Where such written notice is given, the current period is stopped for the period stated in the notice and the balance of the current period restarts on the business day after the period stated in the notice ends or the assessing authority receives a written notice that it has been withdrawn.
The DA Rules prescribe the following requirements for an agreement for a further period in the development assessment process:
The DA Rules also provide for other procedural rules about matters associated with a third party advice or further advice about a development application, the effect of the Native Title Act and publishing a notice about the decision in relation to a development application and an application to change a development approval.
The DA Rules has retained most of the fundamental elements of the current integrated development assessment system under the Sustainable Planning Act.
However, the DA Rules has introduced a number of mechanisms to enable the referral and information stages to be “skipped” where they are not applicable or necessary.
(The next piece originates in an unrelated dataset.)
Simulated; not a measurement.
{"material": "P6₃/mmc Cd(10-10) on P6₃mc ZnO(10-10)", "family": "metals on semiconductors and insulators", "design": {"substrate": "ZnO", "film": "Cd", "fit": 1}, "method": "One abrupt interface between two stoichiometric slabs in vacuum, at 0 K, with the film strained to the substrate. Indices are on the axes of each space group's standard setting. Each crystal was relaxed beforehand in r²SCAN+rVV10 in VASP. The learned potential PET-MAD ranked its faces and endings, and with D3 chose the arrangement, and but for magnetic metals and some other magnets set the film's thinning and inner displacements and each slab's far face, which DFT holds as they are. r²SCAN+rVV10 in our DFT code (PAW, 480 eV, dipole correction) relaxed up to 6 Å on each side of the interface, and the same atoms of each slab alone, for up to three pairs of endings. The values are those of the pair with the highest work of separation less the cost of its two cuts, which is the potential's less what the bare slabs gain in DFT. Band edges are those of the unstrained bulk crystals in HSE06, plus any spin–orbit shift from r²SCAN in VASP, lined up by the atoms' potentials in each slab's middle, and followed to the interface along any field there.", "check_against_measurements": {"summary": "The barriers were compared with published measurements on 249 pairs, whatever face was measured and with a pair's two barriers related by its measured gap, and were 0.45 eV off for electrons and 0.53 for holes (root mean square), with the largest misses on wide gaps. Their differences between two substrates under one metal beat predicting none, though for electrons only narrowly without the gaps of over 5 eV, but those between two metals on one substrate didn't: they were 0.44 eV off against 0.38, though 70% of those measured at 0.2 eV or more had the right sign. The works were compared with those of 62 pairs, mostly from liquid drops on ceramics or glass and then raised by 28% (the median by which the solid metals' calculated surface energies exceed their liquids' measured surface tensions), and were 0.76 J/m² too high on average, most of all on nitrides, SiC and diamond, and their differences were worse than predicting none (1.04 against 0.54 J/m²). The dipole is unchecked. Where two metals' barriers were calculated to differ by 0.65 eV or more, the measured difference was typically a third of that, so a ranking of metals is the calculation's, and may not hold in real contacts. The 25 electron barriers that were calculated at 0.6 eV or less, with 1.5 eV or more for holes, were 0.5 eV too low on average. About a fifth of the library was added after this comparison: most of its magnets, ordered alloys and semimetals, every crystal of over 24 atoms, and those with Pr, Nd or a noble gas. Eleven electron barriers with those metals, seven of them Cr's, were then 0.77 eV off, or 0.43 without Cr on BN, which was 2.2 eV too low. Three more were stopped unfinished.", "properties": {"electron barrier": {"bar": "missed, with an error in a change of substrate of 0.63 eV, against a bar of 0.40 and 1.31 for predicting no change", "least_change_taken_as_resolved": "0.65 eV"}, "hole barrier": {"bar": "missed, with an error in a change of substrate of 0.80 eV, against a bar of 0.40 and 1.71 for predicting no change", "least_change_taken_as_resolved": "0.8 eV"}}, "failed": {"a barrier's change between two metals on one substrate": "an error of 0.44 eV, against a bar of 0.40 and 0.38 for predicting no change", "work of separation": "an error in a change of 1.04 J/m², against a bar of 0.45 and 0.54 for predicting no change"}}, "known_limit": "Against measurements of liquid metals on crystals with a gap, this method's works of separation did worse than predicting no change. They are those of ideal, clean faces, and can be many times the measured ones, above all on diamond, SiC and nitrides.", "warnings": ["Nothing tests how far the two crystals would react in time, or whether this interface could be grown. Other faces, endings or oxygen contents can give very different values."], "caution": "Some of these results are doubtful; see the notes after them.", "substrate": {"formula": "ZnO", "space_group": "P6_3mc", "lattice_lengths_A": [3.232, 3.232, 5.202], "face": "(10-10)", "cells_in_the_ending": 1, "outer_planes_before_relaxing": "ZnO, ZnO at 0.9 Å, ZnO at 2.8 Å", "on_the_relaxed_bare_face": "each element's outermost atom lies at a depth of 0.0 Å for O and 0.3 Å for Zn", "hse06_gap_eV": 2.52, "r2scan_rvv10_gap_without_spin_orbit_coupling_eV": 1.19, "spin_orbit_coupling_included": true, "bare_ionisation_energy_eV": 7.07, "bare_electron_affinity_eV": 4.55}, "film": {"formula": "Cd", "space_group": "P6_3/mmc", "lattice_lengths_A": [2.981, 2.981, 5.549], "face": "(10-10)", "cells_in_the_ending": 1, "outer_planes_before_relaxing": "Cd, Cd at 0.9 Å, Cd at 2.6 Å", "note": "The lattice lengths are the unstrained crystal's, and the bare levels the strained film's.", "bare_work_function_eV": 4.02}, "fit": "2 cells of Cd(10-10) on 2 of ZnO(10-10), with [1-21-3] along [1-21-3], in 33.6 Å² and 84 atoms; the film is strained by +4.6% and −2.8% in the plane and −1.2% along its normal", "values": {"electron_barrier_eV": 0.14, "hole_barrier_eV": 2.38, "work_of_separation_J_per_m2": 1.23, "shortest_distance_across_A": 2.25, "interface_dipole_eV": -0.68}, "standard_errors": {"electron_barrier_eV": 0.2, "hole_barrier_eV": 0.2, "interface_dipole_eV": 0.2}, "definitions": {"electron_barrier_eV": "The substrate's conduction edge less the Fermi level.", "hole_barrier_eV": "The Fermi level less the substrate's valence edge.", "work_of_separation_J_per_m2": "The energy to part the interface into two relaxed slabs, with the film still strained.", "shortest_distance_across_A": "The shortest distance between an atom of the substrate and one of the film.", "interface_dipole_eV": "How far joining raises the film's levels against the substrate's, from where a common vacuum level puts them.", "standard_errors": "Rough allowances for tied endings, a field in a slab, charge in r²SCAN's bands or a semimetal's gap on the k-mesh. They aren't statistical, and leave out the method's own error."}, "search": ["the learned potential PET-MAD, with D3's dispersion, relaxed 32 placings, and has a work of separation of 1.21 J/m² for this one", "ZnO ends, before relaxing and in one cell of its face, in ZnO, ZnO at 0.9 Å, ZnO at 2.8 Å", "Cd ends, before relaxing and in one cell of its face, in Cd, Cd at 0.9 Å, Cd at 2.6 Å"], "other_endings": [], "bonding": "shortest distance across 2.25 Å (Cd–O, the film's atom first); contacts within 1.17 times their covalent radii and 0.7 Å of both atoms' shortest: Cd–O 5.9 per nm² at 2.25–2.26 Å, Cd–Zn 11.9 per nm² at 2.82–3.06 Å", "structure": {"cell_A": [[3.232, 5.202, 0.0], [-3.232, 5.202, 0.0], [0.0, 0.0, 48.0]], "symbols": "Zn O Zn O Zn O Zn O Zn O Zn O Zn O Zn O Zn O Zn O Zn O Zn O Zn O Zn O Zn O Zn O Zn O Zn O Zn O Zn O Zn O Zn O Zn O Zn O Zn O Zn O Zn O Zn O Zn O Zn O Zn O Zn O Cd Cd Cd Cd Cd Cd Cd Cd Cd Cd Cd Cd Cd Cd Cd Cd Cd Cd Cd Cd", "substrate_atoms": 64, "positions_from_the_learned_potential_A": [[-1.62, 5.03, 7.56], [1.61, 3.22, 7.23], [-0.0, 7.81, 8.04], [-0.01, 5.85, 8.16], [-0.0, 5.19, 10.06], [-0.0, 8.44, 9.99], [1.62, 2.62, 10.91], [-1.62, 5.85, 10.94], [-1.62, 5.2, 12.8], [1.62, 3.23, 12.8], [-0.0, 7.8, 13.73], [-0.0, 5.83, 13.73], [-0.0, 5.2, 15.59], [-0.0, 8.43, 15.59], [1.62, 2.6, 16.53], [-1.62, 5.83, 16.53], [-1.62, 5.2, 18.39], [1.62, 3.23, 18.39], [-0.0, 7.8, 19.33], [-0.0, 5.83, 19.33], [-0.0, 5.2, 21.19], [-0.0, 8.43, 21.19], [1.62, 2.6, 22.13], [-1.62, 5.83, 22.13], [-1.62, 5.19, 23.97], [1.62, 3.22, 24.0], [-0.0, 2.58, 24.9], [0.0, 0.61, 24.91], [-0.01, 5.19, 26.76], [0.0, 8.42, 26.8], [-1.61, 7.8, 27.71], [-1.61, 5.84, 27.66], [1.61, 5.03, 7.56], [-1.62, 3.22, 7.23], [-0.0, 2.61, 8.04], [-0.01, 0.64, 8.16], [-0.0, 10.4, 10.06], [-0.0, 3.23, 9.99], [-1.62, 2.62, 10.91], [1.61, 5.85, 10.94], [1.62, 5.2, 12.8], [-1.62, 3.23, 12.8], [-0.0, 2.6, 13.73], [-0.0, 0.63, 13.73], [-0.0, 0.0, 15.59], [-0.0, 3.23, 15.59], [-1.62, 2.6, 16.53], [1.62, 5.83, 16.53], [1.62, 5.2, 18.39], [-1.62, 3.23, 18.39], [-0.0, 2.6, 19.33], [-0.0, 0.63, 19.33], [-0.0, 0.0, 21.19], [-0.0, 3.23, 21.19], [-1.62, 2.6, 22.13], [1.62, 5.83, 22.13], [1.62, 5.2, 23.98], [-1.62, 3.22, 24.0], [0.0, 7.79, 24.91], [-0.0, 5.82, 24.9], [-3.22, 5.2, 26.76], [-0.01, 3.21, 26.79], [1.61, 7.78, 27.72], [1.61, 5.82, 27.63], [0.74, 8.46, 40.77], [-0.87, 5.86, 40.27], [-0.05, 9.78, 38.16], [-1.66, 7.18, 37.48], [0.76, 8.48, 35.66], [-0.86, 5.88, 34.79], [-0.07, 9.71, 32.97], [-1.76, 7.09, 32.34], [0.1, 8.15, 30.28], [-1.67, 5.48, 29.86], [2.36, 5.86, 40.77], [0.75, 3.26, 40.27], [1.56, 7.18, 38.16], [-0.05, 4.57, 37.48], [2.37, 5.88, 35.66], [0.76, 3.28, 34.79], [1.68, 7.3, 32.93], [0.16, 4.8, 32.26], [1.68, 5.36, 29.82], [-0.13, 2.87, 30.1]], "relaxed_positions_A": [[-1.62, 5.03, 7.56], [1.61, 3.22, 7.23], [-0.0, 7.81, 8.04], [-0.01, 5.85, 8.16], [-0.0, 5.19, 10.06], [-0.0, 8.44, 9.99], [1.62, 2.62, 10.91], [-1.62, 5.85, 10.94], [-1.62, 5.2, 12.8], [1.62, 3.23, 12.8], [0.0, 7.8, 13.73], [0.0, 5.83, 13.73], [0.0, 5.2, 15.59], [0.0, 8.43, 15.59], [1.62, 2.6, 16.53], [-1.62, 5.83, 16.53], [-1.62, 5.2, 18.39], [1.62, 3.23, 18.39], [0.0, 7.8, 19.33], [0.0, 5.83, 19.33], [0.0, 5.2, 21.19], [0.0, 8.43, 21.19], [1.62, 2.6, 22.13], [-1.62, 5.83, 22.13], [-1.62, 5.19, 23.98], [1.62, 3.22, 24.0], [-0.0, 2.58, 24.91], [0.0, 0.62, 24.9], [-0.01, 5.2, 26.76], [0.0, 8.42, 26.8], [-1.62, 7.82, 27.73], [-1.61, 5.86, 27.66], [1.61, 5.03, 7.56], [-1.62, 3.22, 7.23], [-0.0, 2.61, 8.04], [-0.01, 0.64, 8.16], [-0.0, 10.4, 10.06], [-0.0, 3.23, 9.99], [-1.62, 2.62, 10.91], [1.61, 5.85, 10.94], [1.62, 5.2, 12.8], [-1.62, 3.23, 12.8], [0.0, 2.6, 13.73], [0.0, 0.63, 13.73], [0.0, 0.0, 15.59], [0.0, 3.23, 15.59], [-1.62, 2.6, 16.53], [1.62, 5.83, 16.53], [1.62, 5.2, 18.39], [-1.62, 3.23, 18.39], [0.0, 2.6, 19.33], [0.0, 0.63, 19.33], [0.0, 0.0, 21.19], [0.0, 3.23, 21.19], [-1.62, 2.6, 22.13], [1.62, 5.83, 22.13], [1.62, 5.2, 23.98], [-1.62, 3.22, 24.0], [-0.0, 7.79, 24.92], [-0.0, 5.82, 24.9], [-3.22, 5.21, 26.77], [-0.01, 3.22, 26.79], [1.61, 7.78, 27.73], [1.61, 5.82, 27.63], [0.77, 8.46, 40.78], [-0.83, 5.86, 40.29], [-0.02, 9.78, 38.18], [-1.63, 7.17, 37.5], [0.79, 8.48, 35.68], [-0.83, 5.88, 34.81], [-0.06, 9.75, 32.91], [-1.7, 7.16, 32.35], [0.11, 8.14, 30.24], [-1.67, 5.49, 29.87], [2.39, 5.86, 40.78], [0.78, 3.26, 40.29], [1.59, 7.17, 38.18], [-0.01, 4.57, 37.5], [2.41, 5.88, 35.68], [0.79, 3.28, 34.81], [1.66, 7.27, 32.91], [0.08, 4.73, 32.28], [1.67, 5.37, 29.84], [-0.1, 2.86, 30.08]], "largest_force_eV_per_A": 0.014}, "notes_on_the_results": {"warnings": ["The Fermi level has reached r²SCAN's own conduction band, whose carriers hold it back, so the barriers are less sure. The edges are read just behind the relaxed atoms.", "Alone, the slab of Cd has rearranged, moving an atom of Cd by 1.3 Å, much as in the joined cell. Its bare levels are that slab's, and the work is measured against it."]}, "run_times": ["structure search with the learned potential PET-MAD and D3 (84 atoms): 138 s on 16 vCPUs (AMD EPYC).", "r²SCAN+rVV10 potentials and edges of a bulk crystal in our DFT code (4 atoms): 4 s on 16 vCPUs (AMD EPYC).", "HSE06 band edges of a bulk crystal in our DFT code (4 atoms): 13 s on 16 vCPUs (Intel Xeon).", "r²SCAN+rVV10 relaxation of a slab in our DFT code, 3 runs (20 to 84 atoms): 44 to 360 s each on 16 vCPUs (Intel Xeon).", "r²SCAN+rVV10 single point of a slab in our DFT code, 3 runs (20 to 84 atoms): 51 to 179 s each on 16 vCPUs (Intel Xeon)."]}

It has also broadened the opportunity for an applicant to stop a current period in the development assessment process to attend to matters as required which is currently available in the integrated development assessment system under the Sustainable Planning Act in limited circumstances.
Overall, the DA Rules does provide a level of certainty on the development assessment process and the mechanisms available to stream-line and expedite the process are welcoming. However, it is a complex process and requires both the applicants and assessing authorities to pay close attention to the prescribed requirements and timeframes.
Like any other process, once the DA Rules is put into practice, it will become clearer which part of the process will require refinements or improvements. Perhaps, this is where the “true” flexibility comes in since the DA Rules may be amended by the Minister when necessary.